#### Text segment
Spanning Tree Count in an Almost Cactus Graph

Given an undirected connected graph \(G\) with the following property: there exists an edge whose removal turns \(G\) into a cactus graph (i.e. an undirected connected graph in which no two simple cycles share a common edge). Your task is to compute the number of spanning trees of \(G\) modulo \(998244353\).

Definition: A cactus graph is a connected graph in which every edge belongs to at most one simple cycle.

Hint: One effective method to count spanning trees is by using Kirchhoff's Matrix Tree Theorem. Construct the Laplacian matrix \(L\) for \(G\) where \(L[i][i]\) equals the degree of vertex \(i\) and \(L[i][j] = -1\) if there is an edge between \(i\) and \(j\) (and \(0\) otherwise). Remove any one row and the corresponding column from \(L\); then the determinant of the resulting matrix, taken modulo \(998244353\), is the number of spanning trees.

inputFormat

The first line contains two integers \(n\) and \(m\) (\(n\) is the number of vertices and \(m\) is the number of edges). Each of the following \(m\) lines contains two integers \(u\) and \(v\) (1-based indices) denoting an undirected edge between vertices \(u\) and \(v\).

outputFormat

Output a single integer — the number of spanning trees of \(G\) modulo \(998244353\).

sample

3 3
1 2
2 3
3 1

3

#### Task goal
List every variable that the inputFormat section of the spanning tree problem uses for an integer, and state what each one stands for.

#### Data
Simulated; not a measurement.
{"formula": "Sc3SbSe2", "space_group": "C2/c", "property": "plasma frequency and Fermi velocity", "method": {"name": "r²SCAN", "program": "The DFT code and BoltzTraP2 26.3.1", "known_error": "In our tests on 28 metals, its plasma frequencies missed the measured ones by 13% in the median and were mostly too high, most of all in the magnets Fe and FeSn, at 1.7 and 2.6 times the measured."}, "notes": ["BoltzTraP2 interpolated the bands from 14274 irreducible k-points. The sums over the Fermi surface are at 300 K, without spin–orbit coupling. The plasma frequency is Drude's, unscreened. All electrons are taken to have one mean free path λ, which isn't calculated. Correlations that make electrons heavier are left out."], "structure": {"cell": {"a": 6.871, "b": 11.901, "c": 6.866, "beta": 109.44}, "sites": [["Sc", "4c", 0.25, 0.25, 0], ["Sc", "8f", 0.2337, 0.0888, 0.4966], ["Sb", "4e", 0, 0.5791, 0.25], ["Se", "4e", 0, 0.2537, 0.25], ["Se", "4e", 0, 0.9161, 0.25]], "relaxed_in": "r²SCAN", "starting_structure": "a calculated one from the Alexandria database"}, "values": {"plasma_frequency_eV": 3.89, "rms_fermi_velocity_1e5_m_per_s": 4.92, "resistivity_times_mean_free_path_1e-16_ohm_m2": 17.0, "lowest_plasma_frequency_eV": 3.29, "highest_plasma_frequency_eV": 4.34, "resistivity_times_mean_free_path_along_best_axis_1e-16_ohm_m2": 14.2, "resistivity_times_mean_free_path_along_worst_axis_1e-16_ohm_m2": 21.8}, "ground_state": {"method": "r²SCAN", "program": "dft", "energy_above_hull_meV_per_atom": 42, "magnetic_order": "none"}, "notes_on_the_results": {"notes": ["The plasma frequency is 4.34 eV at 12° from [101], 3.96 along b and 3.29 at 12° from [10−1], with a root mean square of 3.89. On their own k-mesh, these sums have 0.53 states per eV and atom at the Fermi level.", "The resistivity times λ is 14.2 × 10⁻¹⁶ Ω m² at 19° from the normal to the ab plane, 16.6 along b and 21.8 at 19° from a, with a harmonic mean of 17.0."]}, "run_times": {"this_property": ["r²SCAN single point with band energies, 20 runs (12 atoms, 192 k-points): from 14 s (bands at 94 k-points) to 2.7 min (bands at 1,785 k-points) on 16 vCPUs, summing to 22 min.", "BoltzTraP2, band interpolation and Boltzmann transport, 4 runs (12 atoms, 7 bands): from 4 s (94 irreducible k-points) to 21 s (1,810 irreducible k-points) on 4 vCPUs (AMD EPYC), summing to 37 s.", "BoltzTraP2, band interpolation and Boltzmann transport, 2 runs (12 atoms, 7 bands): 67 s (4,906 irreducible k-points) and 14 min (14,274 irreducible k-points) on 32 vCPUs.", "Together these used 14 vCPU-hours."]}}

#### Task result
- n: the number of vertices
- m: the number of edges
- u: a vertex (1-based index) of an undirected edge between u and v
- v: the other vertex (1-based index) of that edge